Supporters of microhousing paint critics as a bunch of wealthy homeowners who don’t want younger, poorer folks flooding their neighborhood, competing for parking spaces, blocking their views, destroying local character, and depreciating neighboring property values. And you can see where that impression comes from. “Anyone who can scrape up enough money for month-to-month rent can live there,” one neighbor of an under-construction microapartment building told Seattle alt-weekly The Stranger in 2009. “I don’t think most people want to live next to a boarding house with itinerant people living in it.” He worried the development would be “a magnet for very sketchy people.”
Molly is not sketchy — she has a college degree and now manages an art studio in addition to her job as a barista. (Molly is not her real name.) And she suspects that “most people who live here … are in a similar situation to myself, in that they didn’t find what they were looking for but this works.” She plans to wait until her three-month lease is up, then take the time to look for a more normal-sized place in her price range.
The problem, according to microhousing critics, is not the idea of density itself or the types of new neighbors it could bring, but the backhanded way Seattle developers have gone about capitalizing on the trend. Local projects can bypass standard design and environmental reviews required for buildings with at least nine units by counting multiple microapartments that share a common space as one unit, even if the individual dwellings have locks on their doors and separate leases.
Carl Winter, a representative of a neighborhood group called Reasonable Density Seattle, says he has a friend who was told by a developer that a demolished single-family home on the block would be replaced with six units. “The neighbors were like, ‘OK, we’re used to that kind of density,’” Winter says. “That’s density we can accommodate, and it’s not going to change the neighborhood.” But the finished product turned out to be not six townhomes but 42 microapartments.
“The biggest problem is they’re not being called what they are, which is apartments,” says Jeffrey Cook, a member of the Capitol Hill Community Council, which submitted a resolution to the Seattle City Council asking for a moratorium on new microapartments until the design-review loophole is closed. “Calling them anything else is disingenuous and unfair to the neighbors living next to them all of a sudden.”

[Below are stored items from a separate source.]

HSE06 ΔSCF on r²SCAN+rVV10 geometries run on (2×1)-reconstructed Si(100) surface with each dimer atom capped by one H, surface Si atom (bonded to H and 2 Si, and to O of the adsorbate; 0.1 Å above the adsorbate-free surface's top heavy atom) beside reacted CF3COOH (inserted into a surface Si-Si bond), adsorbed at an areal density of 0.85/nm² (remark: other products may be lower) finished: Si 2p3/2 core-level binding energy (CLBE, from the surface's pre-adsorption vacuum level, aligned to one measured peak) = 105.15 eV, binding energy offset of the silicon 2p3/2 photoemission peak from the substrate's own peak = 1.24 eV
HSE06 ΔSCF on r²SCAN+rVV10 geometries run on SiO₂ (amorphous, dried, strained and exposed Si, free OH: 1.4/nm²), Si atom (bonded to 3 C and N; one of 2 alike) of intact adsorbed SiMe3(NHSiMe3), adsorbed at an areal density of 0.69/nm² (remark: its lab check passed, but had no case like this; one small patch, and a learned potential made the glass; the surface is metastable, as it has a lower form) finished: Si 2p3/2 core-level binding energy (CLBE, from the surface's pre-adsorption vacuum level, aligned to one measured peak) = 107.19 eV, binding energy offset of the silicon 2p3/2 photoemission peak from the substrate's own peak = -1.66 eV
Simulation summary

With r²SCAN+rVV10, we obtain for the reaction GeH4(g) + Cl* → H* + GeH3Cl(g) (exchange with a surface group; the two bonds swap partners) at a surface Ge atom on Cl-passivated Ge(111) (surface supercell of 1.25 nm²) a d(H–Ge) at the TS (bond formed) of 1.74 Å, a d(Ge–Cl) at the TS (bond formed) of 2.55 Å, a TS bond length of the H–Ge bond that is cleaved of 1.88 Å, a TS bond length of the Ge–Cl bond that is cleaved of 2.37 Å and a lower-bound estimate of the transition structure's imaginary frequency of 417 cm⁻¹.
hexagonal MnNiP [P-62m]
functional: r2SCAN, from the Fermi surface
mean plasma frequency: 1.87 eV

monoclinic BaAu2Bi2 [P21/m]
functional: PBE, from the Fermi surface
mean plasma frequency: 3.47 eV

orthorhombic ScZrPdN [Cmcm]
functional: r2SCAN, from the Fermi surface
mean plasma frequency: 2.98 eV

Ba3TlN [P63/mmc]
functional: PBEsol, from the Fermi surface
mean plasma frequency: 2.84 eV

rhombohedral Y3Zn4Te [R-3m]
functional: r2SCAN, from the Fermi surface
mean plasma frequency: 3.05 eV

tetragonal Zr5Te4 [I4/m]
functional: r2SCAN+rVV10, from the Fermi surface
mean plasma frequency: 2.50 eV

orthorhombic V10Ge3Si3 [Fmm2]
functional: r2SCAN+rVV10, from the Fermi surface
mean plasma frequency: 1.84 eV

tetragonal HoAgSb2 [P4/nmm]
functional: r2SCAN+rVV10, from the Fermi surface
mean plasma frequency: 4.76 eV

tetragonal Nb4CrGe3 [I4/mcm]
functional: r2SCAN, from the Fermi surface
mean plasma frequency: 1.99 eV

Ca5Ge3 [I4/mcm]
functional: r2SCAN, from the Fermi surface
mean plasma frequency: 0.79 eV

monoclinic LaIrB [P21/c]
functional: PBE, from the Fermi surface
mean plasma frequency: 1.96 eV

monoclinic TaNi3 [P21/m]
functional: r2SCAN, from the Fermi surface
mean plasma frequency: 2.74 eV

Skirting design review could have negative consequences beyond bad feelings among neighbors. “If aPodments start showing up on every block,” Winter says, “that’s an incredible increase in density, and they’re never going to study what that density would do.”
One thing it will do, critics say, is strain the neighborhood’s already severely limited supply of street parking. Molly’s building, outside the dense core of Capitol Hill, comes with six dedicated parking spaces, but she says she’s never seen more than two cars parked there — a sign that those fears may be overblown. After all, she points out, for young urban folks, “the cost of owning and operating a car is more prohibitive than the lack of parking.”

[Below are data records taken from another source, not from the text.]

With r2SCAN+U, we obtain for KVHSe2O7 [P2_1/m] a CBM effective mass of 6.00 m0. With r²SCAN, we obtain for Ca2H2Te [I4/mmm] a CBM effective mass of 0.44 m0. Calculations on Cs3RbNp2Te6 [C2/m] with r2SCAN+rVV10 yield a CBM effective mass of 46.00 m0. With r2SCAN+U, we obtain for NiOsF6 [R-3] a CBM effective mass of 16.00 m0.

Calculated properties

bare Ru(0001) versus amorphous Al2O3 with 7.2 OH per nm², initial uptake of tricarbonyl(trimethylenemethane)ruthenium after the inhibitor (dimethylamino)trimethylsilane (100 Pa; a layer with a one-molecule gap in each cell wherever it stays), precursor at 10 Pa by transition-state theory on optB88-vdW//r2SCAN+rVV10 (no better than guessing on published processes) (remark: r2SCAN+rVV10 missed its lab check on sticking probabilities; first steps on ideal surfaces, not a film's selectivity; one patch of a glass that a learned potential made; the slab has a lower form; this approach missed its lab check on selectivity; uptake on Ru(0001) may be too high) -> log10[uptake rate on Ru(0001) / uptake rate on Al2O3] at 150 °C 10.7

Computed values

| Crystal | Case | Functional | Remark | ¹⁷O quadrupole coupling constant (C_Q) [MHz] | Asymmetry parameter η of the electric field gradient tensor |
|---|---|---|---|---|---|
| amorphous InGaZnO4 of low density (4.75 g/cm³) | O atom (bonded to 2 In and 1 Zn; 3.25 Å from the defect) at interstitial H (charge -1; as a hydroxyl; nearest metals Ga at 2.4 Å, Zn at 2.7 Å, In at 2.7 Å, In at 2.9 Å and Ga at 2.9 Å) | r²SCAN | such values missed their lab check; a learned potential made the glass; it may ionize in a larger cell; metals trap two of the electrons, and in HSE06 such forms are almost never as stable as charge +1 | 5.05 | 0.44 |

Computed values

r2SCAN+rVV10 run on CsBaVS4 [Pnma] finished: square root of the per-axis mean-square displacement (MSD) of Cs at 298 K = 0.158 Å, square root of the per-axis mean-square displacement (MSD) of Ba at 298 K = 0.127 Å, square root of the per-axis mean-square displacement (MSD) of V at 298 K = 0.112 Å, square root of the per-axis mean-square displacement (MSD) of S at 298 K = 0.140 Å
r2SCAN meta-GGA run on YAuO3 [P2_1/m, No. 11] finished: high-frequency edge of the phonon DOS = 710 1/cm, highest longitudinal-optic mode frequency at the Brillouin zone centre = 710 1/cm, average phonon wavenumber = 338 1/cm, Debye temperature ΘD based on the mean phonon frequency ⟨ω⟩ = 649 K, largest phonon DOS gap = 0 1/cm, zero-point vibrational energy (ZPVE) = 62.9 meV per atom
r2SCAN meta-GGA run on Hf3Ni4Bi2Sb2 [I-42m] finished: square root of the per-axis mean-square displacement (MSD) of Hf at 298 K = 0.064 Å, square root of the per-axis mean-square displacement (MSD) of Ni at 298 K = 0.071 Å, square root of the per-axis mean-square displacement (MSD) of Bi at 298 K = 0.073 Å, square root of the per-axis mean-square displacement (MSD) of Sb at 298 K = 0.067 Å
HSE06+SOC run on BiAlAsO6 [P-31c, No. 163] finished: Seebeck coefficient S (undoped, DOS scattering, 300 K) = 7 uV/K, Seebeck coefficient S (undoped, DOS scattering, 600 K) = 9 uV/K, Seebeck coefficient S (undoped, DOS scattering, 900 K) = 20 uV/K
r2SCAN meta-GGA run on Mg3InGaO6 [R3m, No. 160] finished: isochoric specific heat capacity (298 K) = 0.578 kJ/(kg K)
r2SCAN meta-GGA run on Cu2GaBSe4 [I-4, No. 82] finished: lattice vibrational free energy at 50 K = 38 meV per atom, lattice vibrational free energy at 100 K = 34 meV per atom, lattice vibrational free energy at 200 K = 16 meV per atom, lattice vibrational free energy at 298 K = -12 meV per atom, lattice vibrational free energy at 600 K = -140 meV per atom, lattice vibrational free energy at 1000 K = -367 meV per atom
r2SCAN meta-GGA run on Bi2MoO6 [Pca21] finished: spontaneous polarisation = 82.9 μC/cm2, ferroelectric switching barrier (upper bound) = 56.4 meV per atom, upper bound on the polar well depth = 56.4 meV per atom, upper bound on the theoretical polarization switching field = 12.5 MV/cm, E_nonpolar − E_polar = 56.4 meV per atom
HSE06+SOC run on AgNO3 [R3c, No. 161], mobile holes (h⁺) finished: Seebeck coefficient S at T = 300 K and doping concentration 1e+18 cm⁻³ = 786 uV/K, Seebeck coefficient S at T = 300 K and doping concentration 1e+19 cm⁻³ = 587 uV/K, Seebeck coefficient S at T = 300 K and doping concentration 1e+20 cm⁻³ = 389 uV/K, Seebeck coefficient S at T = 300 K and doping concentration 1e+21 cm⁻³ = 195 uV/K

So far, it doesn’t sound like the city is seriously considering a moratorium on microapartments. Mike Podowski, land use policy manager for the city’s Department of Planning and Development, said, “We’re observing them and intend to do a little more study.” He added that microhousing is “an important source of affordable housing provided by the market.”
Increased urban density is the way of the future; it has to be if we want our cities to lead the way in addressing the climate crisis. And if we want to keep them from becoming islands of wealth surrounded by suburban slums, we’ll need a radical increase in density.
That doesn’t mean that 10 years from now we’ll all be crowding into aPodments. But microhousing will no doubt be part of the picture. For people like Molly, that’s good news. She moved into her aPodment less than two weeks ago, and says she feels like she “lucked out.” The aPodment is quiet, secure, a haven after the roaches: “To have affordable housing that’s new and clean is a really nice thing.”